Sourdough Focaccia with Olive Oil and Herbs

Sourdough Focaccia with Olive Oil and Herbs

Golden, airy, crispy on the outside and soft on the inside — this homemade sourdough focaccia is packed with rich olive oil flavor and fresh herbs. Perfect as a side dish, sandwich bread, or dipped in olive oil and balsamic vinegar. Inspired by classic Italian focaccia techniques and sourdough baking methods.

Ingredients

For the Dough

  • 500g bread flour
  • 100g active sourdough starter
  • 400ml lukewarm water
  • 10g salt
  • 3 tbsp extra virgin olive oil

For the Topping

  • 4 tbsp olive oil
  • Fresh rosemary
  • Fresh thyme or oregano
  • Flaky sea salt
  • Optional: sliced olives, garlic, cherry tomatoes

Instructions

1. Mix the Dough

In a large bowl, combine the sourdough starter and water until mostly dissolved. Add the flour and salt, then mix until a shaggy dough forms. Drizzle in the olive oil and continue mixing until fully incorporated.

Cover the bowl and let the dough rest for 30 minutes.

2. Stretch and Fold

Perform a set of stretch-and-folds by pulling one side of the dough upward and folding it over itself. Rotate the bowl and repeat 4 times.

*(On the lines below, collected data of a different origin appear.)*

AuCuGa2Te4 (I-42m)

This crystal was built from AuCuIn2Te4 (I-42m) by replacing In by Ga.

We optimised the atoms and lattice with plane-wave r2SCAN in our DFT code, keeping the symmetry. For comparison we relaxed it with the hybrid HSE06 (our DFT code) and PBEsol (our DFT code).

Computing times, on virtual CPUs of a shared AMD EPYC server
Method | k-points | One run
r2SCAN (our DFT code) | 5×5×5 | 60 s on 1 CPU
r2SCAN (VASP) | 5×5×5 | not given
PBEsol (our DFT code) | 5×5×5 | 29 s on 1 CPU
r2SCAN+SOC (our DFT code) | 5×5×5 | 58 s on 2 CPUs
v2-sregTM (VASP) | 5×5×5 | not given
HSE06 (our DFT code) | 3×3×3 | 86 s on 1 CPU
HISS (our DFT code) | 3×3×3 | 80 s on 1 CPU
One run is the wall time to compute the 8-atom cell from scratch, at fixed geometry with those k-points, plus any analysis of its bands, orbitals and charges, which differs between methods. Semilocal runs correct the energies, forces and stresses of HSE06 (our DFT code) and HISS (our DFT code) for a coarse k-mesh, and a single run's time leaves them out.

Spin-orbit coupling is left out of the properties listed below, though the crystal holds Te. The HSE06 k-mesh is coarse, which can put its gap about 0.1 eV off.

The crystal is tetragonal (I-42m). Its primitive cell in JSON:
{"lattice_angstrom": [[-3.0547, 3.0547, 6.1506], [3.0547, -3.0547, 6.1506], [3.0547, 3.0547, -6.1506]], "species": ["Cu", "Ga", "Ga", "Te", "Te", "Te", "Te", "Au"], "fractional": [[0.0, 0.0, 0.0], [0.25, 0.75, 0.5], [0.75, 0.25, 0.5], [0.8835, 0.3614, 0.0], [0.6386, 0.6386, 0.5221], [0.3614, 0.8835, 0.0], [0.1165, 0.1165, 0.4779], [0.5, 0.5, 0.0]]}

At 0 K, r2SCAN finds no imaginary vibration at the zone centre, though the machine-learned potential PET-OMAD-S+D3(BJ) finds a vibration that is very soft or unstable.

Property | r2SCAN | HSE06 | PBEsol
Band gap (eV) | 0.00 | 0.35 | 0.00
Formation energy (eV/atom) | −0.291 | −0.359 | −0.194
Volume per atom (Å³) | 28.70 | 28.76 | 28.14
Bulk modulus (GPa) | n/a | n/a | 55
Harmonic-mean electron mass (m_e) | n/a | 0.046 | n/a
Harmonic-mean hole mass (m_e) | n/a | 0.11 | n/a

It has no band gap in r2SCAN. The hybrid HISS in our DFT code disagrees on the band gap, giving 0.70 eV.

Cover and rest for another 30 minutes. Repeat this process 3–4 times. The dough will gradually become smoother and more elastic.

3. First Rise

Cover the bowl and let the dough rise at room temperature for 4–6 hours, or until puffy and doubled in size.

For extra flavor, refrigerate overnight after the first rise.

4. Prepare the Pan

Generously coat a baking tray or rectangular pan with olive oil. Transfer the dough into the pan and gently stretch it toward the edges.

Cover and let it proof again for 1–2 hours until bubbly and airy.

5. Add Toppings

Preheat the oven to 220°C (425°F).

Drizzle more olive oil over the dough. Using oiled fingers, press deep dimples all over the surface.

Sprinkle with rosemary, thyme, flaky salt, and any optional toppings like olives or garlic.

6. Bake

Bake for 25–30 minutes until deeply golden brown and crisp on top.

Remove from the oven and brush lightly with olive oil while warm for extra flavor and shine.

Tips for the Best Sourdough Focaccia

  • Use a very active starter for the fluffiest texture.
  • Olive oil is essential for the crispy crust and soft interior.
  • Overnight fermentation creates deeper sourdough flavor.
  • Don’t skip dimpling the dough — it helps trap olive oil and creates the classic focaccia look.

Serving Ideas

Serve warm with:

  • Olive oil and balsamic vinegar
  • Soup or pasta
  • Sandwich fillings
  • Cheese boards and appetizers

Fresh focaccia tastes best the same day but can be reheated beautifully in the oven.